Proof verification (formal logic): $U = \emptyset \vdash \forall A ( U \subseteq A)$

Question

I am doing an undergrad set theory course and I want to prove this in the context of formal logic. Please criticize my attempt of proof:

$U = \emptyset \vdash\forall A ( U \subseteq A)$

Proof:

Suppose by contradiction $\exists A$ such that $U \nsubseteq A$. Then:

$¬ \forall x ( x \in U \rightarrow x \in A)$

$\rightarrow$

$...$ (I want to use material implication here. How can I write properly?)

$\rightarrow$

$\exists x (x \in U) $

Which is a contradiction.

This may look like I am cheating, because I am trying to adapt the proof of naive set theory, and that was the hint I was given..

Any help would be appreciated.

Answer 1

A direct proof

What we want to prove is :

$\forall a \ (\emptyset \subseteq a)$.

We have that $b \subseteq a$ is by definition : $\forall x (x \in b \to x \in a)$.

Thus, what we want to prove amounts to :

$\forall a \ [\forall x \ (x \in \emptyset \to x \in a)]$.

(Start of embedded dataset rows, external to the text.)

Task: estimate the optB86b-vdW result for a Sb-for-Hf substitution in SrHfO₃ (strontium hafnate) in R-3c, No. 167 (1-in-6 replacement).
Answer: net magnetic moment of the simulation cell (spin only) 1 Bohr magnetons and maximum local spin moment 0.274 Bohr magnetons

DFT results

BaHf4S8 (space group R-3m), neutral Hf vacancy (site 2 of 2), 26-atom cell by r2SCAN meta-GGA → density of electronic states g(E) within roughly 0.4 eV on either side of the Fermi level 0.355 states/eV per atom
L21 AlCu₂Mn by DFT (PBEsol) → density of electronic states g(E) within roughly 0.4 eV on either side of the Fermi level 0.375 states/eV per atom, near-EF spin polarization -13.74 %, highest spin moment of any atom 3.336 μB [expt.: ordered moment = 3.7 μB (for Mn, 77 K, neutron diffraction)]
Fe₃Mn (space group #123) by LDA (VWN) → density of electronic states g(E) within roughly 0.4 eV on either side of the Fermi level 1.202 states/eV per atom, near-EF spin polarization 36.68 %, highest spin moment of any atom 2.250 μB
BiAuAs (space group #198) by DFT (PBEsol) → density of electronic states g(E) within roughly 0.4 eV on either side of the Fermi level 0.432 states/eV per atom, GH 23.69 GPa, Young's modulus (Voigt–Reuss–Hill average) 65.29 GPa, stiffness matrix element C11 132.7 GPa, stiffness matrix element C12 67.63 GPa, stiffness matrix element C44 19.11 GPa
{"compound": "face-centered cubic argon", "system": "external pressure of 6 GPa", "method": "sX-LDA", "CBM effective mass [mₑ]": 0.45, "lab value": "Ar (solid, Fm-3m) at ambient pressure: electron mass 0.45 m_e (from Wannier series of CH3I impurity, impurity exciton spectra)"}
{"compound": "ScLuO3", "space_group": "R-3c", "method": "DFT-r2SCAN", "CBM effective mass [mₑ]": 0.70}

First-principles data

At the r2SCAN, Reuss's bound at 300 K level, potassium hexaboride (No. 221) shows a r2SCAN Reuss-averaged bulk modulus at 300 K of 134 GPa. According to HSE06, Na6HS2F (No. 225) has a calculated E_g (direct) of 4.83 eV. According to HSE06, of the electrons alone, at long wavelengths, K2TlSb (No. 225) has a refractive index anisotropy (Δn) of 0.000 and an index of refraction (n) of 4.480. According to r2SCAN+rVV10, TlBiTi2O6 (No. 123) has a lowest optic-mode frequency ω_opt,min of -26 1/cm and a maximum zone-center phonon frequency with LO-TO splitting of 996 1/cm. According to PBEsol, B3 beryllium selenide has a PBEsol temperature derivative of pressure at constant volume and 300 K of 1.67 MPa/K and a magnitude of (∂P/∂T)_V at 300 K from PBEsol of 1.67 MPa/K. At the HSE06 level, Cs2ThCl6 (No. 164) shows a calculated VBM–CBM gap of 6.34 eV. According to PBEsol, Ta5Mo2B4C4 (No. 71) has a net spin moment of 0.00 μ_B/atom. At the r²SCAN level, Rb2Li2HfSe4 (No. 21) shows a r2SCAN electronic dielectric constant of 3.69. Experiment gives CoSi2 (Fm-3m) a formation enthalpy of -24.6 kcal/mol, or -0.356 eV/atom (298 K). At the PBEsol level, fluorite-type cobalt disilicide (No. 225) shows a ΔH_f of -0.58 eV atom⁻¹. In the lab, CuAlBr4 (P-42c) shows a volume of 29.04 Å³/atom (293 K, diffraction). At the r2SCAN+D4 level, CuAlBr4 (P-42c) shows a volume per atom of 28.3 A^3/atom. According to r2SCAN, averaged at 300 K, Rb2ZrO3 (Cmcm) has a mean hole effective mass m_h* of 2.33 m_0. At the r2SCAN+rVV10 level, Cs2AgGeBr4Cl2 (No. 123) shows a mass density of 4.62 g/cm3, an energy relative to competing phases of 11 meV/atom, an atomisation energy per atom of 3.05 eV atom⁻¹ and a total DOS at the Fermi energy of 0.13 per eV per atom. At the r2SCAN+rVV10 level, Rb2CuTaS4 (Fddd) shows a mass density of 4.11 g/cm3, an energy relative to competing phases of -13 meV/atom and an atomisation energy per atom of 4.58 eV atom⁻¹. According to r2SCAN+rVV10, NaNbTe2 (No. 160) has a mass density of 6.15 g/cm3, an energy relative to competing phases of 8 meV/atom and an atomisation energy per atom of 3.99 eV atom⁻¹. Experimentally, Sb2S3 (Pnma) has an electronic permittivity of 7.2 (in the basal plane, 320 K, infrared reflectance). According to r²SCAN, stibnite (Sb2S3) (Pnma) has an ε_∞ of 10.71. According to r2SCAN+rVV10, Hf5SiBi3 (No. 193) has a net spin moment of 0.00 μ_B/atom. According to r2SCAN+rVV10, MgAl2Te3Se (No. 160) has a ΔH_f of -0.79 eV atom⁻¹. At the r²SCAN level, Chevrel phase InMo6Se8 (No. 148) shows a net spin moment of 0.00 μ_B/atom. In the lab, CaO (NaCl structure, Fm-3m) shows a smallest direct gap of 6.88 eV (2 K, at X). According to HSE06, CaO (P63/mmc) has a calculated E_g (direct) of 5.50 eV. At the r²SCAN level, Ca2IrSiI (R3m) (wavelength: 633, thickness: 10) shows a smallest principal plasma frequency ħω_p of 0.44 eV, a width of the transparency window above the lowest plasmon of 0.00 eV, a reflectivity R(λ = 633 nm) of 53 %, a plasmonic quality factor −ε_1/ε_2 at 633 nm of 0.36, a lightness in CIE L*a*b* colour space of 69 and a redness (a*) of 20. At the PBEsol level, Li3Al3(BO3)4 (No. 220) shows a ΔH_f of -2.62 eV atom⁻¹. At the Boltzmann equation in r2SCAN level, Dy3GaS6 (No. 36) shows a relative coherence contribution to the lattice thermal conductivity at 300 K (BTE, r2SCAN) of 6 %, an average κ_L (r2SCAN, 300 K) of 3.33 W m-1 K-1, a lattice thermal conductivity anisotropy ratio κ_max/κ_min at 300 K (BTE, r2SCAN) of 1.45, a lowest directional κ_L at 300 K (r2SCAN, phonon BTE) of 2.63 W m-1 K-1 and an average phonon linewidth-to-frequency ratio at 300 K from the Boltzmann transport equation with r2SCAN of 1.6 %. At the r²SCAN level, Ti2TaN (No. 166) shows a volume per atom of 13.8 A^3/atom. At the r²SCAN level, Na2Mg4Hg4Cd (No. 72) shows a ΔH_f of -0.19 eV atom⁻¹.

crystal	symmetry	theory	screening parameter [Å⁻¹]
MoTe3O12	No. 2	a fit to the RPA's screening (on r2SCAN's bands)	1.39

Simulation summary

Crystal & Space group & Functional & Volume [Å³/atom] & lab value \\
\hline
Zn$_{3}$BeS$_{4}$ & R3m, No. 160 & r²SCAN & 18.3 & - \\
ordered AgIn$_{0.5}$Ga$_{0.5}$Te$_{2}$ & I-4, No. 82 & r²SCAN+rVV10 & 31.8 & - \\
TaF3 & Pm-3m & DFT-LDA & 16.5 & - \\
FeCo$_{9}$ & P4/m, No. 83 & r²SCAN & 10.9 & - \\
InTeI & Pmmn, No. 59 & optB86b-vdW & 39.3 & InTeI (P21/c): volume 38.96 Å³/atom (diffraction) \\
Ga$_{3}$W$_{2}$Se$_{7}$ & P-6, No. 174 & HSE06+D3 & 22.1 & - \\
ZnCoSe2 & P-4m2 & r²SCAN & 22.0 & - \\
In$_{5}$S$_{5}$Br & Pmn2$_{1}$, No. 31 & r²SCAN+rVV10 & 24.2 & volume 23.90 Å³/atom (diffraction) \\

{"compound": "LiLa(CO3)2", "space_group": "C2/c", "method": "r2SCAN+rVV10", "cell volume per atom [Å³/atom]": 11.2}
{"compound": "TiSn2O4", "space_group": "P42/mbc", "method": "r2SCAN+rVV10", "m*_DOS,e [m0]": 1.93, "DOS effective mass m_d* for holes [m0]": 2.75, "smallest vertical gap to the next band up among states near the conduction band edge [eV]": 0.03, "minimum directional electron effective mass [m0]": 1.08, "largest principal value of the conduction-band effective mass tensor [m0]": 3.70, "absolute CBM offset between spin channels [eV]": 0.00}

Calculated properties

The metal atom (of those within 4 Å) whose 1s level changes most at an O vacancy (charge +2) in amorphous InGaZnO₄ was studied in r²SCAN ΔSCF (remark: not checked against measurements; a learned potential made the glass; without the cell's charged background, about 0.2 eV higher per unit of positive charge; some sites include a lasting rearrangement of the glass), where its mean Zn 2p core-level binding-energy shift over the 20 sites bonded to 4 O (relative to the Zn mean in the defect-free film) equals 0.35 eV.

First-principles data

r²SCAN+rVV10 gives the Na2Th3Te6 (001) surface in C2/m, monoclinic a surface energy of 0.3 J/m2.
G0W0 with spin-orbit coupling predicts that BaSr15Nb8O24N8 in Cm, monoclinic has a calculated band gap of 1.8 eV.
DFT-r2SCAN predicts that the (191) surface of Nb5Ga13 in Cmmm has a work function of 4.3 eV.
DFT-r2SCAN gives UCu2Si2 in I4/mmm, tetragonal a largest atomic moment of 2.34 μB, a magnetisation of 0.00 T, a size of the spin polarisation at Fermi level of 0.00 % and a lead of parallel spins over the best other order of -5 meV per magnetic atom. As measured, it has an ordered moment of 2 μB (for U, neutron powder diffraction) and a saturation moment per atom of 0.31 μB (single crystal, 4.2 K, magnetisation).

Simulation summary

Within optB88-vdW//rev-vdW-DF2, the elementary step MoCl5* → MoCl4* + Cl* on Cl-covered Mo(110) with 8.0 preadsorbed Cl atoms per nm² (1.12 nm² surface supercell) (remark: the same calculation in rev-vdW-DF2 missed its lab check on clean surfaces' barriers; the barrier may be too high, as the path starts above the reactants' lowest state; the layer rearranges into a higher form than its reference, and a lower one may exist; the barrier may be too low, as DFT didn't follow the whole path; the clean surface's value is doubtful; it binds differently on the clean surface) is found to have a coverage-induced shift of the transition-state energy from its clean-surface value, both relative to the gas phase of 5.64 eV.

H2* dissociation to 2 H* on the Ru(10-15) surface covered with 2.4 EtCp per nm² (1.69 nm² surface supercell) was studied in r2SCAN+rVV10//rev-vdW-DF2 (remark: the same calculation in rev-vdW-DF2 missed its lab check on clean surfaces' barriers; the clean surface's cell may differ in width), where its coverage-induced shift of the transition-state energy from its clean-surface value, both relative to the gas phase equals 0.34 eV.

Within optB88-vdW//rev-vdW-DF2, the reaction Rh(C2H4)2(Cp)* → Rh(C2H4)(Cp)* + C2H4* on Rh(111) precovered with 10.2 O per nm² (1.57 nm² surface supercell) (remark: the same calculation in rev-vdW-DF2 missed its lab check on clean surfaces' barriers; it binds differently on the clean surface) is found to have a coverage-induced shift of the transition-state energy from its clean-surface value, both relative to the gas phase of -1.19 eV.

First-principles data

| Compound | Space group | System | Method | Mean EB(C 1s) with the core hole included [eV] | Range of C 1s core-level binding energies across sites [eV] |
|---|---|---|---|---|---|
| Li4Zn2(CN2)2C | I-4m2 | element: C | r2SCAN, with a core hole | 285.33 | 4.68 |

Computed values

Compound	Symmetry	Functional	Remark	E$_{mix}$ (ref. MgCuAs and MgCuP, both P4/nmm) [meV/atom]
tetragonal ordered MgCuAs$_{0.25}$P$_{0.75}$	No. 107	DFT (LDA)	doubtful: it includes the strain energy of another functional's geometry	3.931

compound & symmetry & functional & B0 [GPa] \\
\hline
TiBaH4 & R-3m & PBEsol & 61 \\
Pd3Mo & P63/mmc & HSE06 & 229 \\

Computed values

According to r²SCAN, GaNi$_2$Lu$_2$ (Immm, #71) has an incompressibility of 110 GPa. According to r²SCAN, ThCe$_3$O$_8$ (Cmmm, #65) has a shear elastic modulus of 81 GPa and a tensile modulus of 213 GPa. According to r²SCAN, Sr$_2$Ru$_3$O$_{10}$H (Cm, #8) has a ΔH$_f$ of -1.68 eV/atom. At the r2SCAN+rVV10 level, SnPbS$_2$ (P2$_1$/m, #11) shows a calculated VBM–CBM gap of 1.00 eV. When SnPbS2 (Pnma) is measured, the optical gap is 1.05 eV.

potassium hexachloromanganate(IV) [#225] by DFT-HSE06 → theoretical max. energy gap near E_F 1.872 eV, theoretical electronic gap between occupied and empty levels 1.872 eV, largest local magnetic moment (spin contribution) 3.279 Bohr magnetons
(110)-oriented In3Te surface [#123], 13.9 Å thick film by HSE03 → work function Φ 4.05 eV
Formula; Space group; Case; measured; Functional; Remark; ΔHf [eV per atom]
LuCoSi2 (lutetium cobalt silicide); Immm; -; -; DFT (PBE); -; -0.73
Pb3Ge5 (lead germanide); P3m1; -; -; r2SCAN meta-GGA; doubtful: it includes the strain energy of another functional's geometry; 0.24
LuGaO3 (lutetium gallium oxide); C2/m; -; -; DFT-LDA; doubtful: it includes the strain energy of another functional's geometry; -2.88
CuTaTe3 (copper tantalum telluride); Amm2; -; -; PET-OMAD-S (machine-learned potential); -; 0.08
SnPt3S4 (tin platinum sulfide); Pmmm; -; -; DFT (PBE); doubtful: it includes the strain energy of another functional's geometry; -0.30
AgAu2; Cmmm; -; -; PBE+D3(BJ); doubtful: it includes the strain energy of another functional's geometry; 0.02
rutile-type SiO2; -; -; formation enthalpy = -874.4 kJ/mol (stishovite, 298 K); r2SCAN+D3(BJ); doubtful: it includes the strain energy of another functional's geometry; -2.86
MnZnCo4O8 (manganese zinc cobalt oxide); F-43m; -; -; PBE+U; -; -1.55
TaMoC2 (tantalum molybdenum carbide); P-3m1; -; -; PET-OMAD-S (machine-learned potential); -; -0.20
In6Se7 (indium selenide); P21/m; -; -; DFT (PBEsol); -; -0.48
HfZrNbS6; P3m1; -; -; PBE+D3(BJ); -; -1.46
Ga3O4 (gallium oxide); Fd-3m; -; -; DFT (PBE); -; -1.58
CuTe (copper telluride); Fm-3m; -; CuTe (Pmmn): formation enthalpy = -23.5 kJ/mol (give or take 0.016, at 298 K, from the electromotive force of cells); DFT (PBEsol); -; 0.01
intermetallic GaPb3; Fm-3m; -; -; PET-OMat-S (machine-learned potential); -; 0.08
Li2MgPb; P63/mmc; -; -; r2SCAN meta-GGA; -; -0.29
tetragonal PbTiO3; -; -; formation enthalpy = -1191 kJ/mol (single crystal, 298 K, Knudsen effusion mass spectrometry with DSC heat capacities); rVV10; doubtful: it includes the strain energy of another functional's geometry; -2.55
SiGe2Sb4; P21/m; -; -; DFT-LDA; -; 0.34
Lu4O3Te3; Cm; -; -; DFT (PBE); -; -2.42
ScInGa2O6 (scandium indium gallium oxide); P3m1; -; -; DFT (PBEsol); -; -2.19
ZnCo2O4 (zinc cobalt oxide); Fd-3m; -; -; PBE+U; -; -1.53
CeAuSb2; P4/nmm; -; -; DFT-LDA; doubtful: it includes the strain energy of another functional's geometry; -0.71
ZrSiC2; P3m1; P3m1 order with 25% unlike pairs; -; DFT (PBEsol); -; -0.05
SbNbP2Cl2; P3m1; -; -; PBE+D3(BJ); -; -0.31
NbOsCo3Cu3; P-4m2; -; -; DFT (PBEsol); -; 0.23
ordered Ta0.5Nb0.5N; Imm2; -; -; optB88-vdW; -; -1.56
HfMo2N3 (hafnium molybdenum nitride); P-6m2; -; -; WC; doubtful: it includes the strain energy of another functional's geometry; -0.85
intermetallic Nd6Co2Sn; Immm; -; -; DFT (PBE); -; -0.23
CuGe2SnTe5; P3m1; -; -; DFT-LDA; doubtful: it includes the strain energy of another functional's geometry; -0.05
Hg2Sb2Te5; P3m1; P3m1 order with 29% unlike pairs; -; r2SCAN meta-GGA; doubtful: it includes the strain energy of another functional's geometry; -0.05
PtFe2; C2/m; -; -; DFT-LDA; doubtful: it includes the strain energy of another functional's geometry; 0.03
ordered Hf1.5Ti1.5C2; P3m1; -; -; DFT-LDA; doubtful: it includes the strain energy of another functional's geometry; -0.74
AlB2N2As; Cm; -; -; DFT (PBEsol); -; -0.66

Now, we have the set-theory axiom : $\forall x \lnot (x \in \emptyset)$.

Now, we can "cook together the ingredients" :

1) $\forall x \lnot (x \in \emptyset)$ --- axiom

2) $\lnot (x \in \emptyset)$ --- from 1) by UI

3) $\lnot (x \in \emptyset) \to [(x \in \emptyset) \to (x \in a)]$ --- from tautology : $\lnot P \to (P \to Q)$

4) $(x \in \emptyset) \to (x \in a)$ --- from 2) and 3) by MP

5) $\forall x \ ((x \in \emptyset) \to (x \in a))$ --- from 4) by UG

6) $\forall a \ [\forall x \ ((x \in \emptyset) \to (x \in a))]$ --- from 5) by UG.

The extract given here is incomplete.